§ Document text
»»
Thread ID 0x20001150 was the idle_thread_s and address 0x8918 took as to: zephyr/subsys/bluetooth/controller/util/memq.c:95

The console output for 1.14 looked like this:

***** Booting Zephyr OS v1.14.0-rc1-1294-g3dea408405fd *****
Starting Scanner/Advertiser Demo
[00:00:00.000,457] <inf> bt_hci_core: HW Platform: Nordic Semiconductor (0x0002)
[00:00:00.000,488] <inf> bt_hci_core: HW Variant: nRF52x (0x0002)
[00:00:00.000,488] <inf> bt_hci_core: Firmware: Standard Bluetooth controller (0x00) Version 1.14 Build 0
[00:00:00.001,007] <inf> bt_hci_core: Identity: fd:47:8b:0c:d9:f1 (random)
[00:00:00.001,007] <inf> bt_hci_core: HCI: version 5.0 (0x09) revision 0x0000, manufacturer 0x05f1
[00:00:00.001,007] <inf> bt_hci_core: LMP: version 5.0 (0x09) subver 0xffff
Bluetooth initialized
***** BUS FAULT *****
  Precise data bus error
  BFAR Address: 0x4f000718
***** Hardware exception *****
Current thread ID = 0x20000398
                              Faulting instruction address = 0x7ea4
Fatal fault in thread 0x20000398! Aborting.
««
§ Assignment
Using the text on the Zephyr console output, answer these questions.
(a) Which file and line did address 0x8918 lead to?
(b) What identity is reported in the console output for 1.14?
(c) What BFAR address is given under the bus fault?

§ Information given
»»
Calculated properties

According to r²SCAN+rVV10, tetragonal Mg₂CdO₃(110) (I4/mmm) has a surface energy γ of 0.86 J m⁻².

According to r2SCAN, tetragonal Ba₄SnSb(112) (I4₁/amd) has a surface energy γ of 0.35 J m⁻².

According to r2SCAN, tetragonal BaCuTe₂(113) (P4/nmm) has a surface energy γ of 0.33 J m⁻².

According to r2SCAN, orthorhombic Sr₅Nb₂O₁₀(100) (Cmc2₁) has a surface energy γ of 0.77 J m⁻².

DFT results

We ran DFT (r2SCAN) on the (11-22)[1-100] symmetric tilt grain boundary in hcp Ru (remark: this method missed its lab check) and found that its grain-boundary energy γGB is 0.768 J m-2 and its Vxs/A is 0.13 Å.
We ran DFT (r2SCAN) on the Σ67 (972)[-111] symmetric tilt grain boundary in fcc Cu (remark: this method missed its lab check) and found that its grain-boundary energy γGB is 0.901 J m-2 and its Vxs/A is 0.27 Å.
ZrS$_{2}$ (zirconium disulfide) (P6$_{3}$mc), Hf$_{\mathrm{Zr}}$ defect, site fraction 1/8
functional: DFT-LDA
remark: doubtful: it includes the strain energy of another functional's geometry
substitutional energy: 0.00 eV

Pt$_{3}$Ti$_{2}$ZrSi$_{3}$ (P3m1), Al$_{\mathrm{Si}}$ defect (site 1 of 3), site fraction 1/12
functional: BEEF-vdW
substitutional energy: 0.55 eV

Ir$_{3}$Sc$_{5}$ (P-1), Hf$_{\mathrm{Sc}}$ defect (site 2 of 3), site fraction 1/20
functional: r2SCAN meta-GGA
substitutional energy: 0.21 eV

PdSrP (I4$_{1}$md), B$_{\mathrm{P}}$ defect, site fraction 1/10
functional: DFT (PBEsol)
substitutional energy: 2.67 eV

CrW$_{3}$B$_{4}$ (P1), Se$_{\mathrm{B}}$ defect (site 4 of 4), site fraction 1/16
functional: DFT-LDA
remark: doubtful: it includes the strain energy of another functional's geometry
substitutional energy: 5.41 eV

PtNb$_{7}$ (R-3m), Pd$_{\mathrm{Pt}}$ defect, site fraction 1/4
functional: r2SCAN+SOC
remark: doubtful: it includes the strain energy of another functional's geometry
substitutional energy: 1.06 eV

ZnGePAs (Cc), Se substituting for P, 1 in 8
functional: r2SCAN+D3(BJ)-ATM+SOC
remark: doubtful: it includes the strain energy of another functional's geometry
substitutional energy: 0.64 eV

WTi$_{7}$C$_{6}$N$_{2}$ (Pm), Pb$_{\mathrm{Ti}}$ defect (site 1 of 7), site fraction 1/14
functional: r2SCAN+rVV10
substitutional energy: 9.40 eV

stannite Cu2CdSnS4 (I-42m), Si substituting for Sn, 1 in 4
functional: MS1
remark: doubtful: it includes the strain energy of another functional's geometry
substitutional energy: -0.71 eV

Co5Ag3 (P1), Mg substituting for Ag (next to 6 Ag and 6 Co), 1 in 12
functional: optPBE-vdW
remark: doubtful: it includes the strain energy of another functional's geometry
substitutional energy: -1.08 eV

Zn$_{3}$Ir$_{4}$Si (I4/mmm), Cu$_{\mathrm{Zn}}$ defect (14-fold site), site fraction 1/12
functional: SOGGA
remark: doubtful: it includes the strain energy of another functional's geometry
substitutional energy: 0.90 eV

Ir$_{4}$MnV$_{3}$ (Cmmm), Ru$_{\mathrm{Ir}}$ defect (site 2 of 2), site fraction 1/16
functional: DFT (PBEsol)
substitutional energy: 0.57 eV

GaAuSe$_{2}$ (P4$_{2}$/m), P$_{\mathrm{Se}}$ defect, site fraction 1/16
functional: SevenNet-0 (machine-learned potential)
substitutional energy: 0.74 eV

Ag$_{2}$AsS$_{3}$ (Cm), Cl$_{\mathrm{S}}$ defect (next to 2 Ag and 2 As), site fraction 1/15
functional: HSE06 hybrid DFT
remark: doubtful: the cell isn't fully relaxed
substitutional energy: -1.47 eV

Al$_{8}$Cu$_{2}$IrRu (C222), Zn$_{\mathrm{Al}}$ defect (next to 11 Al, 2 Cu, 1 Ir and 1 Ru), site fraction 1/24
functional: PET-OMat-S (machine-learned potential)
substitutional energy: 0.49 eV

pyrite-type GeN2 (Pa-3), Cd substituting for Ge, 1 in 8
functional: HSE06 hybrid DFT
remark: doubtful: it includes the strain energy of another functional's geometry
substitutional energy: 4.84 eV

B₂BaMgO₅ (C2), substitutional La impurity at the Ba site, 1/6 substitution
functional: PET-OMat-S (machine-learned potential)
substitutional energy: -0.68 eV

Cu$_{5}$Sc (P6/mmm), Zn$_{\mathrm{Cu}}$ defect (6-fold site), site fraction 1/30
functional: PET-MAD-S 1.6 (machine-learned potential)
substitutional energy: -0.20 eV

velikite (SnHgCu$_{2}$S$_{4}$), Ti$_{\mathrm{Sn}}$ defect, site fraction 1/4
functional: HSE06 hybrid DFT
substitutional energy: -2.45 eV

Zn$_{5}$Hf$_{4}$Sc (P4/mmm), W$_{\mathrm{Sc}}$ defect, site fraction 1/4
functional: DFT (PBEsol)
substitutional energy: 1.96 eV

SiC (P3m1), Cl substituting for C (site 2 of 5), 1 in 20
functional: MACE-MPA-0 (machine-learned potential)
remark: doubtful: the cell, or its vacuum, may be too small for this result
substitutional energy: 3.13 eV

Al$_{6}$Cu$_{2}$Ru (P-3m1), Ag$_{\mathrm{Cu}}$ defect, site fraction 1/8
functional: PET-OMAD-S (machine-learned potential)
substitutional energy: 0.31 eV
««
§ Task output
(a) zephyr/subsys/bluetooth/controller/util/memq.c, line 95
(b) fd:47:8b:0c:d9:f1 (random)
(c) 0x4f000718